Reference Bit Field

anthony.j.ashford · January 18, 2023, 12:58pm

Hello,

I am continuing my work on creating a HDF5 parser using C#. I am able to parse documents and am now on the task of extracting out the data contained in the file.

While extracting a Dataset that is comprised of a Compound Bit Field, I am having troubles with one of the members which is a Reference Bit Field. The problem I am having is the documentation does not specify where to access the data associated with the field, i.e. an address in the file. All I am able to ascertain is that it is a reference to a location in the Dataset (Version 1/Type 1 for the Reference Bit Field).

There are two other like named members in the Compound Bit Field that appear to be associated with the reference (or maybe a coincidence). The three members are, “VarDataSize”, “VarDataOffset”, and “VarDataRef” (the Reference Bit Field). The “VarDataSize” and “VarDataOffset” do have data and that is why I am assuming that they are somehow associated with the Reference Bit Field.
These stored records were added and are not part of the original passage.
Relaxed structures: Mg2CuAlSe4

In Mg2CuAlSe4, every Se atom was replaced by S or Te. Each began in the structure of Mg2CuAlSe4, and the atoms and the lattice relaxed within its symmetry.

Mg2CuAlSe4 (I-42m), relaxed in PBEsol (VASP):
{"group": "I-42m", "cell": {"a": 5.734, "c": 11.509}, "sites": [["Al", "2b", 0, 0, 0.5], ["Cu", "2a", 0, 0, 0], ["Mg", "4d", 0, 0.5, 0.25], ["Se", "8i", 0.2484, 0.2484, 0.6147]]}

Mg2CuAlSe4 (I-42m), relaxed in LDA (GPAW):
{"group": "I-42m", "cell": {"a": 5.668, "c": 11.408}, "sites": [["Al", "2b", 0, 0, 0.5], ["Cu", "2a", 0, 0, 0], ["Mg", "4d", 0, 0.5, 0.25], ["Se", "8i", 0.2494, 0.2494, 0.6149]]}

Mg2CuAlSe4 (I-42m), relaxed in vdW-DF (SIESTA):
{"group": "I-42m", "cell": {"a": 5.951, "c": 11.684}, "sites": [["Al", "2b", 0, 0, 0.5], ["Cu", "2a", 0, 0, 0], ["Mg", "4d", 0, 0.5, 0.25], ["Se", "8i", 0.2429, 0.2429, 0.6172]]}

Mg2CuAlS4 (I-42m), relaxed in PBEsol (VASP):
{"group": "I-42m", "cell": {"a": 5.442, "c": 10.917}, "sites": [["Al", "2b", 0, 0, 0.5], ["Cu", "2a", 0, 0, 0], ["Mg", "4d", 0, 0.5, 0.25], ["S", "8i", 0.2462, 0.2462, 0.6143]]}

Mg2CuAlS4 (I-42m), relaxed in HSE06 (VASP):
{"group": "I-42m", "cell": {"a": 5.497, "c": 10.878}, "sites": [["Al", "2b", 0, 0, 0.5], ["Cu", "2a", 0, 0, 0], ["Mg", "4d", 0, 0.5, 0.25], ["S", "8i", 0.2412, 0.2412, 0.6161]]}

Mg2CuAlTe4 (I-42m), relaxed in LDA (GPAW):
{"group": "I-42m", "cell": {"a": 6.104, "c": 12.433}, "sites": [["Al", "2b", 0, 0, 0.5], ["Cu", "2a", 0, 0, 0], ["Mg", "4d", 0, 0.5, 0.25], ["Te", "8i", 0.2452, 0.2452, 0.1142]]}

Mg2CuAlTe4 (I-42m), relaxed in HSE06 (VASP):
{"group": "I-42m", "cell": {"a": 6.246, "c": 12.548}, "sites": [["Al", "2b", 0, 0, 0.5], ["Cu", "2a", 0, 0, 0], ["Mg", "4d", 0, 0.5, 0.25], ["Te", "8i", 0.2492, 0.2492, 0.6155]]}

Mg2CuAlTe4 (I-42m), relaxed in vdW-DF (SIESTA):
{"group": "I-42m", "cell": {"a": 6.386, "c": 12.777}, "sites": [["Al", "2b", 0, 0, 0.5], ["Cu", "2a", 0, 0, 0], ["Mg", "4d", 0, 0.5, 0.25], ["Te", "8i", 0.2492, 0.2492, 0.6165]]}

Mg2CuAlS4 (I-42m), held on the lattice of Mg2CuAlSe4, relaxed in r2SCAN (VASP):
{"group": "I-42m", "cell": {"a": 5.764, "c": 11.482}, "sites": [["Al", "2b", 0, 0, 0.5], ["Cu", "2a", 0, 0, 0], ["Mg", "4d", 0, 0.5, 0.25], ["S", "8i", 0.2369, 0.2369, 0.6154]]}

Mg2CuAlS4 (I-42m), held on the lattice of Mg2CuAlSe4, relaxed in PBEsol (VASP):
{"group": "I-42m", "cell": {"a": 5.734, "c": 11.508}, "sites": [["Al", "2b", 0, 0, 0.5], ["Cu", "2a", 0, 0, 0], ["Mg", "4d", 0, 0.5, 0.25], ["S", "8i", 0.2411, 0.2411, 0.6138]]}

Mg2CuAlS4 (I-42m), held on the lattice of Mg2CuAlSe4, relaxed in HSE06 (VASP):
{"group": "I-42m", "cell": {"a": 5.787, "c": 11.469}, "sites": [["Al", "2b", 0, 0, 0.5], ["Cu", "2a", 0, 0, 0], ["Mg", "4d", 0, 0.5, 0.25], ["S", "8i", 0.2339, 0.2339, 0.6167]]}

Can I get a more detailed explanation of where the actual referenced data is located? When looking at the Dataset in the HDFView application, there is associated data, however, I can not figure out where in the Dataset to retrieve it.

Also, out of curiosity, are the two other members that look like they are related to the Relative Bit Field member automatically added when a Reference Bit Field is added to a Dataset?

As always, Thanks for any information that can be provided.

gheber · January 18, 2023, 2:17pm

I’m not sure I understand what kind of datatype that is. Can you send us the output of

h5dump -pH -d <DATASET> <FILE>

of the dataset in question?

G.

anthony.j.ashford · January 18, 2023, 4:22pm

Good Morning,

I ran the command you recommended and it did not show the actual Datatype of the Dataset, so I took a screen shot of the HDFView application with the corresponding Datatype information for the Dataset. The Datatype in the Compound Datatype is the last one displayed, “VarDataRef”, with the Type, “Reference”.

Hope this helps and if there is anything else needed please reach out. Thanks.ReferenceBitField_Dump.zip (431.6 KB)

gheber · January 18, 2023, 5:22pm

I see. The dataset uses a so-called committed or named datatype, which is linked at /DataTypes/Events/Data. Would you mind sending the output of

h5dump -t /DataTypes/Events/Data <FILE>

?

G.

anthony.j.ashford · January 18, 2023, 6:07pm

Thanks for the quick response. Attached is the output from the command you sent. Thanks again.DataTypes.txt (1.8 KB)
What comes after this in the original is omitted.